Pole order of $\frac{4}{27}\frac{\left(\lambda^2-\lambda+1\right)^3}{\lambda^2\left(1-\lambda\right)^2}\left(=j(\tau)\right)$

Question

Concerning the relation $$j=\frac{4}{27}\frac{\left(\lambda^2-\lambda+1\right)^3}{\lambda^2\left(1-\lambda\right)^2},$$ I understand, that the RHS is an element of $\mathbb{C}(j)$, and thus the LHS can be expressed as a polynomial in $\lambda$. I also understand, that if the order of the pole of the RHS at infinity is equal to 1, the highest degree of the polynomial can only be 1.

But no matter how I approach the RHS, the poleorder always seems to be two. For instance: If $\tau \to i\infty$, then $\lambda(\tau)\to 0$, thus we have a $0^2$ in the denominator. Thus the poleorder should be 2.

I suspect, that if I can express $\lambda$ as a 1 periodic Fourie series, that the problem may resolve, but my skills seem to be failing me.
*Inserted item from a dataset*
Sr$_{7}$Hf$_{3}$Mg$_{2}$As$_{4}$P$_{24}$ [P$\bar{1}$]; ML-r2SCAN+rVV10; enthalpy of formation: -0.82 eV per atom
BaNbW [Imma]; ML-r²SCAN; enthalpy of formation: 0.26 eV per atom
MnRuGe$_{2}$ [Pbam]; ML-PBEsol; enthalpy of formation: -0.14 eV per atom
BaMgPt$_{2}$Al [I$\bar{4}$m2]; ML-r²SCAN; enthalpy of formation: -0.90 eV per atom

Any help would be greatly appreciated.

Answer 1

No $j(\tau)$ is not a polynomial in $\lambda(\tau)$. You already have a rational function expression in $\lambda(\tau)$, it is unique.

Answer 2

The relation defines the modular lambda function, which is a Hauptmodul (generator of the function field) for the congruence subgroup $$\Gamma(2)=\left\{M\in SL(2,\mathbb Z): M\equiv \mathbb 1\mod 2\right\}.$$ The modular curve $\Gamma(2)\backslash \overline{\mathbb H}$ has three cusps $\tau=i \infty$, $\tau=0$ and $\tau=1$, each of width $2$. This corresponds to the rational function $j(\lambda)$ having second order poles at $\lambda\in\{0,1,\infty\}$.